Arent Fox Files Amicus Brief in Important Religious Liberties Case
Washington, DC — Arent Fox LLP Appellate partner Thor Hearne, attorney Stephen Davis, and Law Professor Carl Esbeck filed an amicus curiae brief before the US Court of Appeals for the Eighth Circuit on behalf of the National Association of Evangelicals and the Christian Legal Society that argues principles of federalism require a Missouri state court to provide the first interpretation of an important religious liberties case. Professor Esbeck teaches Constitutional Law at the University of Missouri and is a noted authority on religious liberty. After Arent Fox’s amicus brief was filed, the Eighth Circuit requested the State of Missouri to respond to the church’s petition for rehearing. Arent Fox’s brief in Trinity Lutheran Church of Columbia, Inc., v. Pauley can be found here.

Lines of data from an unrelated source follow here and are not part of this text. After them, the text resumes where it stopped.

O 2.103 2.934 17.066
O 5.613 10.3 17.111
Hf 3.499 7.082 17.197
O 9.531 8.508 17.308
O 1.628 8.262 17.441
O 5.492 7.222 17.691
Hf 5.565 1.741 17.845
O 6.962 3.492 17.93
O 4.326 3.382 18.143
O 10.394 3.253 18.261
Hf 5.516 5.086 18.332
Hf 8.701 4.478 18.389
Hf 8.818 10.027 18.401
Hf 1.796 4.435 18.468
Hf 2.242 10.008 18.469
Hf 5.615 9.071 18.616
O 3.627 8.556 18.729
O 0.289 0.491 18.819
O 7.489 8.647 18.806
O 3.808 0.763 18.876
O 7.218 0.856 18.908
O 0.221 5.796 18.897
O 3.579 5.759 18.947
O 7.32 5.837 18.975
O 1.99 9.975 20.55
O 8.986 9.974 20.549
O 1.989 4.724 20.553
O 5.488 4.722 20.551
O 8.985 4.725 20.554
O 5.487 9.971 20.552
O 1.989 2.001 20.746
O 5.487 1.998 20.746
O 8.987 2.001 20.745
O 1.987 7.25 20.744
O 5.487 7.247 20.746
O 8.987 7.249 20.745
Hf 0.237 0.887 21.033
Hf 3.737 0.884 21.037
Hf 7.237 0.884 21.036
Hf 0.236 6.135 21.037
Hf 3.736 6.133 21.034
Hf 7.236 6.133 21.037
Hf 1.989 3.47 22.137
Hf 5.488 3.469 22.135
Hf 8.988 3.469 22.136
Hf 1.988 8.72 22.133
Hf 5.488 8.717 22.135
Hf 8.988 8.72 22.133
O 0.237 4.763 22.509
O 3.738 4.761 22.507
O 7.235 4.76 22.509
O 0.236 10.013 22.502
O 3.737 10.01 22.509
O 7.238 10.011 22.508
O 0.237 2.321 22.561
O 3.737 2.32 22.563
O 7.238 2.32 22.562
O 0.237 7.572 22.561
O 3.736 7.569 22.559
O 7.237 7.57 22.561

A slab (Al2Hf24Na6O102Si24), relaxed in r2SCAN:
158
Lattice="10.5 0 0 0 10.5 0 0 0 28" pbc="T T F"
O 6.674 5.241 5.139
O 9.338 4.465 5.279
O 5.724 2.921 5.383
O 8.583 6.984 5.368
O 5.652 0.36 5.512
O 3.814 4.537 5.594
O 0.122 8.522 5.61
O 7.84 9.416 5.607
O 0.932 2.723 5.655
Si 5.435 4.437 5.838
Si 8.158 5.497 5.768
O 5.369 8.294 5.759
O 1.144 0.239 5.853
O 3.397 1.702 5.946
O 3.029 6.829 5.975
Si 9.041 8.372 6.024
Si 5.002 1.686 6.129
Si 0.051 3.935 6.233
Si 6.322 9.556 6.173
Si 1.845 1.586 6.356
O 1.177 5.092 6.455
O 2.973 9.179 6.5
Si 1.333 9.261 6.457
Si 2.759 5.348 6.556
Si 4.019 7.942 6.591
O 5.596 4.886 7.4
O 8.157 5.403 7.396
O 9.838 3.473 7.628
O 8.956 8.503 7.646
O 5.412 1.902 7.674
O 6.14 9.698 7.79
O 1.737 1.59 7.975
O 4.577 7.365 8.027
O 0.969 8.95 8.014
O 3.217 5.222 8.139
Si 8.679 4.283 8.446
Si 4.744 5.787 8.453
O 9.903 0.354 8.708
Si 9.995 9.21 8.659
O 7.448 3.324 8.904
Si 6.097 2.397 9.062
Si 0.849 1.044 9.266
Na 1.787 3.804 9.444
Si 5.923 10.033 9.363
O 6.616 0.997 9.71
O 9.428 4.902 9.709
O 4.36 10.065 9.728
O 5.38 5.87 9.898
O 1.765 10.416 9.965
O 5.061 3.131 10.06
O 9.803 8.501 10.078
O 0.451 2.209 10.231
O 2.796 7.882 10.288
O 6.76 9.027 10.31
Si 2.998 9.424 10.411
Na 8.788 1.917 10.79
Si 9.098 5.037 11.324
O 7.555 5.542 11.33
Si 6.021 5.938 11.382
O 2.886 3.847 11.453
Si 4.417 3.442 11.582
Na 2.252 6.207 11.57
Si 9.794 7.966 11.592
O 9.994 6.357 11.719
Si 6.822 8.801 11.924
O 3.045 9.819 12.044
O 9.384 3.745 12.149
O 5.942 7.387 12.135
O 5.199 4.816 12.208
Na 0.995 2.735 12.315
O 0.633 8.462 12.327
O 8.399 8.462 12.27
O 4.916 2.291 12.6
O 6.212 9.955 12.838
Si 1.84 9.298 12.98
O 1.008 0.097 13.577
Hf 5.05 0.849 14.069
O 2.571 8.298 14.071
Na 5.917 4.059 14.284
Na 5.224 7.785 14.308
O 3.144 1.048 14.528
Si 1.645 0.741 14.936
O 5.227 9.769 15.4
O 0.786 1.97 15.515
O 5.553 2.118 15.463
O 5.675 5.966 15.552
Al 2.472 8.389 15.783
O 1.55 9.915 15.952
O 1.299 7.489 16.735
O 9.008 0.198 16.939
O 3.796 8.104 16.949
O 4.052 3.915 17.099
O 1.384 4.317 17.108
Al 5.117 2.352 17.239
O 9.365 4.3 17.195
O 3.729 0.845 17.314
Hf 0.234 2.626 17.322
Hf 5.456 5.398 17.296
O 9.358 7.63 17.299
Hf 5.155 9.842 17.326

The case stems from a Missouri program that uses recycled tires as rubber pellets to help make school playgrounds more safe. Trinity Lutheran Church operates a preschool and applied to participate, but the Missouri Department of Natural Resources denied the application because the preschool is run by a church. The Missouri DNR said it was forced to issue a denial because of the Blaine Amendment to Missouri’s Constitution, which dates from the late 1800s and contains two important provisions. The first prevents any discrimination against religious institutions and the second forbids state aid to religious institutions.
“Because no Missouri court has ever interpreted this important provision of our state constitution, principles of federalism require federal courts to abstain and allow the Missouri state court to provide the first interpretation,” said Mr. Hearne. “Because the two-judge majority gave the anti-aid provision of the Blaine Amendment a broad interpretation, it effectively nullified the anti-discrimination provision. We do not believe this is a correct interpretation of Missouri law and have asked the entire Eighth Circuit Court to review the decision and allow Missouri courts to first rule on the meaning of this provision of the state’s constitution.”
In Trinity Lutheran, Trinity Lutheran Church challenged the DNR’s denial of its ability to participate in the playground pellet program as a violation of provisions of the United States Constitution and the anti-discrimination provision of the Missouri Constitution. The three-judge panel of the Eighth Circuit split, with two judges ruling against Trinity Lutheran and Judge Raymond Gruender dissenting. In its appeal, Trinity Lutheran has asked the entire Eighth Circuit to rehear the case sitting en banc. Because of its importance, this case has attracted attention from prominent legal groups, including the Becket Fund for Religious Liberty, the American Civil Liberties Union, and Americans United for Separation of Church and State.